Field Season 1999

Systematic Survey of Boz Tepe headland

 
 
 
Headland of Boz tepe.  The town of Sinope (ancient and modern) is located on the isthmus connecting Boz tepe to the mainland.  Survey tracts are marked in white.  Access to the top of Boz tepe is nearly all restricted because of the military installations there.  These areas were not included in the Boz tepe survey, nor were urban zones (middle-lower slopes to the West).
 
 
 
In 1999 the Sinop Regional Survey examined the part of the hinterland closest to Sinope itself: the Boz tepe headland.  Boz tepe was very important for Sinope in all periods, easily defended from enemies because of its steep and rocky coastline.  The slopes and upper part of the peninsula supported agriculture in antiquity, recorded by the great geographer Strabo, writing in the first century B.C.E.. 
 
 
 
 
 
 
The Survey examined about thirty tracts on Boz tepe, recording 17 sites.  Boz tepe was widely settled from Hellenistic times onward, with nuclei of settlement forming at water sources.  It was not possible to examine Sulluk golu, a pond at the top, since it is within the modern military base.
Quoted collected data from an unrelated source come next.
{"formula": "BaNp2F8", "sg": "C2/m", "xc": "r2SCAN", "energy above the convex hull [meV/atom]": 31, "cohesion energy [eV per atom]": 5.79, "mass density [g cm⁻³]": 7.35, "formation enthalpy with spin-orbit coupling [eV per atom]": -4.128}
{"formula": "MgNiMnO(PO4)2", "sg": "Pnma", "xc": "r2SCAN+U shifted to the HSE06 gap", "computed offset of the absorption onset above the band gap [eV]": 0.90, "photon energy hν at the 10 per micron onset of direct absorption [eV]": 4.26, "α at 589 nm (direct transitions only) [per μm]": 0.00, "ideal solar cell efficiency for a 0.5 μm thick absorber with direct absorption only [%]": 5.0}
{"formula": "Ba2InGa2", "sg": "C2/c", "xc": "r2SCAN", "worst-axis resistivity scaling figure of merit ρ_0 × λ [×10⁻¹⁶ Ω m²]": 52.8}
{"formula": "Zr2InSb3", "sg": "P-4m2", "xc": "r2SCAN", "density of states at the Fermi level with spin-orbit coupling [per eV per atom]": 0.35}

| Formula | Space group | Theory | Average Bader volume of Ba [Å³] | Average Bader volume of Sn [Å³] | Average Bader volume of As [Å³] |
|---|---|---|---|---|---|
| monoclinic Ba2SnAs2 | P2_1/c, monoclinic | r2SCAN+rVV10 | 28.8 | 29.1 | 39.6 |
rVV10 run on SrPdZnGe2 (I-4m2) finished: density of states within about 0.4 eV of the Fermi energy = 0.342 states/eV per atom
First-principles data

1. CdAsP (I212121), Se_{P} center: DD-RSH-CAM E(0/+1) - E_VBM 1.14 eV, E_CBM - E(0/+1) 0.01 eV
2. BaBi2S4(001) slab (Cmcm), outermost layer S, subsurface Bi, from the bulk band edges: hybrid DFT (HSE06) valence band maximum below the vacuum level 5.94 eV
At the TPSS level, Mg2Sc2Pt3 (R-3m) (remark: doubtful: it includes the strain energy of another functional's geometry) shows a formation energy of -0.94 eV/atom.
At the AM05 level, CdCo2AsP (I4mm) (remark: doubtful: it includes the strain energy of another functional's geometry) shows a formation energy of -0.24 eV/atom.
According to rev-vdW-DF2, W2SeTe3 (Pm) has a formation energy of -0.16 eV/atom.
According to DFT (PBEsol), Zn2Pb3S3Se2 (R-3m) has a formation energy of -0.47 eV/atom.
According to DFT (r2SCAN), V3Mn4Si (R-3m) (remark: doubtful) has a formation energy of -0.30 eV/atom.
At the OFR2 level, Hf6NO (P3) (remark: doubtful: it includes the strain energy of another functional's geometry) shows a formation energy of -1.27 eV/atom.
According to DFT (PBEsol), Zr3W2 (I4/mmm) has a formation energy of 0.18 eV/atom.
According to vdW-DF-C09, Ti5Ta (Amm2) (remark: doubtful: it includes the strain energy of another functional's geometry) has a formation energy of 0.06 eV/atom.
According to hybrid DFT (HSE06), V2RhPd (P4/mmm) has a formation energy of -0.37 eV/atom.
At the MACE-MPA-0 (machine-learned potential) level, PuPt2 (Fd-3m) shows a formation energy of -0.93 eV/atom. Experimentally, it has a formation enthalpy of -190 kJ/mol (298 K, Knudsen effusion mass spectrometry).
At the hybrid DFT (HSE06) level, LaCo4B (P6/mmm) (ferromagnetic order) (remark: doubtful: it includes the strain energy of another functional's geometry) shows a formation energy of -0.03 eV/atom.
According to PET-OMat-S (machine-learned potential), Hg2ZnTe3 (P-3m1) has a formation energy of -0.06 eV/atom.
At the DFT (LDA) level, Zr4Cu3Ni5Sn4 (P-43m) (remark: doubtful: it includes the strain energy of another functional's geometry) shows a formation energy of -0.42 eV/atom.
At the PET-OMat-S (machine-learned potential) level, Sc3RhCo2 (I4/mmm) (I4/mmm configuration, 56% heteroatomic pairs) shows a formation energy of -0.56 eV/atom.
At the r2SCAN-L level, CdGa2SiAs4 (I-42m) shows a formation energy of -0.28 eV/atom.
According to DFT (PBEsol), Ni3P (P6322) has a formation energy of -0.18 eV/atom. Experiment gives Ni3P (I-4) a formation enthalpy of -52.4 kcal/mol (298 K).
At the DFT (LDA) level, TiNb4Pt3 (Cmmm) (remark: doubtful: it includes the strain energy of another functional's geometry) shows a formation energy of -0.55 eV/atom.
At the hybrid DFT (HSE06) level, ordered Hf0.75Ti0.25P (P-3m1) (remark: doubtful: it includes the strain energy of another functional's geometry) shows a formation energy of -1.40 eV/atom.
According to PBEsol+D3(BJ), Cd3Mg2STe4 (Cm) (remark: doubtful: it includes the strain energy of another functional's geometry) has a formation energy of -0.53 eV/atom.
At the WC level, TiSn3S7Se (R3m) (remark: doubtful: it includes the strain energy of another functional's geometry) shows a formation energy of -0.70 eV/atom.
At the DFT (PBEsol) level, La2NiSnO6 (P4/mmm) shows a formation energy of -2.35 eV/atom.
According to PET-OMat-S (machine-learned potential), NiCu4Ag2In2 (C2/m) has a formation energy of 0.04 eV/atom.
At the DFT (r2SCAN) level, Pb2MgS3 (Amm2) shows a formation energy of -0.86 eV/atom.
According to WC, ZnHgAs2P2 (C2) (C2 order with 83% unlike pairs) (remark: doubtful: it includes the strain energy of another functional's geometry) has a formation energy of -0.05 eV/atom.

{"formula": "Ir(111)-(2×2)-O (θ = 1/4, fcc sites)", "case": "surface Ir atom (bonded to 9 Ir, and to Si of the adsorbate; 1.2 Å below the adsorbate-free surface's top heavy atom) beside intact adsorbed SiF2, coverage 0.98 × 10¹⁴ cm⁻²", "xc": "RPBE ΔSCF on r²SCAN+rVV10 geometries", "remark": "its lab check passed, but had no case like this; a bond of the surface opens", "core-level Ir 4f7/2 binding energy (from the Fermi level, calibrated to one measured line) [eV]": 60.28, "core-level Ir 4f7/2 binding-energy shift (relative to the substrate's own line) [eV]": -0.53}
Computed values

formula & case & method & remark & Cu 4s weight in the excess-electron MO of the fragmented anion [%] & C 2p weight in the excess-electron MO of the fragmented anion [%] & contribution from outside the free atoms' occupied shells to the added electron's orbital in the fragmented anion [%] & rms radius of the added electron's orbital after fragmentation of the anion [Å] \\
\hline
gaseous CuCp(thf) & name: (cyclopentadienyl)(tetrahydrofuran)copper & ωB97M-V//ωB97X-D3(BJ) & the ion is at best metastable & 82 & 6 & 8 & 2.2 \\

crystal; symmetry; method; ρ [g cm⁻³]; energy relative to competing phases [meV per atom]; cohesive energy Ec [eV per atom]; density of states at the Fermi energy [per eV per atom]
TaCoP; Pnma; DFT-r2SCAN; 11.97; -70; 6.16; 0.43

We know that this pond supplied water for Sinope in many periods, collected in cisterns like the example shown below.  Ottoman maps show Greek villages in the area, and the survey defined a number of Ottoman period villages at Nisikoy and Inciralti, at the south-east tip of Boz tepe.  The coast is ringed with defensive installations of the Ottoman period, reflecting the strategic importance of Sinope in the struggle for power in the Black Sea.
 
Vaulted masonry cistern on the slopes between the summit of Boz tepe and the town of Sinope 
Small cove at Inciralti, at the south-eastern tip of Boz tepe.